BEGIN SOURCE PASSAGE

The point is that vhost code should be coupled loosely with virtio. If 
you try to "borrow" EventNotifier from virtio, you need to deal with a 
lot of synchrization. An exampleis the masking stuffs.


>
>> Then the layer is still isolated and you have a much simpler context to
>> work that you don't need to care a lot of synchornization:
>>
>> 1) vq masking
> This EventNotifier is not used for masking, it does not change from
> the start of the shadow virtqueue operation through its end. Call fd
> sent to vhost/vdpa device does not change either in shadow virtqueue
> mode operation with masking/unmasking. I will try to document it
> better.
>
> I think that we will need to handle synchronization with
> masking/unmasking from the guest and dynamically enabling SVQ
> operation mode, since they can happen at the same time as long as we
> let the guest run. There may be better ways of synchronizing them of
> course, but I don't see how moving to the vhost-vdpa backend helps
> with this. Please expand if I've missed it.
>
> Or do you mean to forbid regular <-> SVQ operation mode transitions and delay it
> to future patchsets?


So my idea is to do all the shadow virtqueue in the vhost-vDPA codes and 
hide them from the upper layers like virtio. This means it works at 
vhost level which can see vhost_vring_file only. When enalbed, what it 
needs is just:

1) switch to use svq kickfd and relay ioeventfd to svq kickfd
2) switch to use svq callfd and relay svq callfd to irqfd

It will still behave like a vhost-backend that the switching is done 
internally in vhost-vDPA which is totally transparent to the virtio 
codes of Qemu.

END SOURCE PASSAGE

* YOUR INSTRUCTIONS: According to the shadow virtqueue discussion, which vhost file is the only one that can be seen when the work is done at vhost level?

BEGIN INFORMATION SHOWN

Calculated properties

* GdIr2 [P63/mmc]: DFT (r2SCAN) volume 18 Å3/atom [expt.: GdIr2 (Fd-3m): volume = 17.93 Å³/atom (diffraction)]
* monoclinic Cs2PdBiAs [P2_1/m]: DFT (r2SCAN) formation energy per atom -0.6 eV/atom
* hexagonal Pb2HgF6 [P-62m]: DFT (r2SCAN) ρ 9.33 g/cm3, E_compound − E_competing phases 15 meV per atom, atomization energy per atom 3.49 eV/atom
* hexagonal P3NF6 [P6_3/m]: r2SCAN+D4 formation energy per atom -2.0 eV/atom
* Cs2ZnCl2F2 [Pnma]: r2SCAN+rVV10 ρ 4.07 g/cm3, E_compound − E_competing phases 45 meV per atom, atomization energy per atom 3.53 eV/atom
* orthorhombic Ca2C3 [Pnnm]: DFT (r2SCAN) ρ 2.27 g/cm3, E_compound − E_competing phases 32 meV per atom, atomization energy per atom 5.65 eV/atom
* HgIF [P4/nmm]: r2SCAN+rVV10 volume 29 Å3/atom
* NaCl-type scandium monoantimonide, spin-unpolarized: DFT (r2SCAN) volume 25 Å3/atom [expt.: ScSb (Fm-3m): volume = 24.87 Å³/atom (diffraction)]
* monoclinic AlB3O6 (aluminium metaborate) [C2]: diffusion Monte Carlo on cohesion (with LDA's fixed nodes) diffusion Monte Carlo cohesive energy 6.61 eV/atom
* orthorhombic PdAu2In3 [Cmcm]: DFT (r2SCAN) calculated energy band gap 0.0 eV
* EuPb3 [Pm-3m]: DFT (PBE) volume 31 Å3/atom [expt.: volume = 29.74 Å³/atom (diffraction)]
* trigonal Li2SrMgP2 [P-3m1]: r2SCANh net spin moment 0.0 μB/atom
* tetragonal GeReF8 [P4/mmm]: r2SCAN+rVV10 formation energy per atom -2.3 eV/atom
* Ni4B3 [Pnma]: DFT (r2SCAN) rigidity modulus 118 GPa, modulus of elasticity in tension 310 GPa
* tetragonal Ac2MgO4 [I4/mmm]: hybrid DFT (HSE06) calculated energy band gap 3.9 eV
* SrU2O6 [P3112], no spin: DFT (r2SCAN) volume 13 Å3/atom
* YFe2O4 [P2/m]: r2SCAN+U maximum local magnetic moment 3.86 μ_B, Js 0.00 T, energy of the lowest non-ferromagnetic order relative to the ferromagnetic state -65.2 meV per magnetic atom
* LiN3 [C2/m]: DFT (r2SCAN) volume 11 Å3/atom
* Eu2Pd4PtAu [P4/mmm]: DFT (r2SCAN) (remark: the magnetic order is undecided) maximum local magnetic moment 6.53 μ_B, Js 0.00 T, Fermi-level spin polarization magnitude 0.0 %, energy of the lowest non-ferromagnetic order relative to the ferromagnetic state -3 meV per magnetic atom
* ZrNI [P-3m1]: r2SCAN+rVV10 volume 22 Å3/atom
* monoclinic NaTiTaO5 [P2_1/m]: DFT (r2SCAN) calculated smallest direct gap 3.65 eV
* tetragonal Zn4AlSbTe4 [I-4]: hybrid DFT (HSE06) calculated energy band gap 2.0 eV
* cubic Be3N2 (triberyllium dinitride) [Ia-3]: r2SCAN+rVV10 volume 7 Å3/atom [expt.: volume = 6.75 Å³/atom (diffraction)]
* monoclinic AlICl2 [C2/m]: r2SCAN+D4 ρ 2.70 g/cm3, E_compound − E_competing phases 50 meV per atom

END INFORMATION SHOWN

* SOLUTION TO THE PROBLEM: vhost_vring_file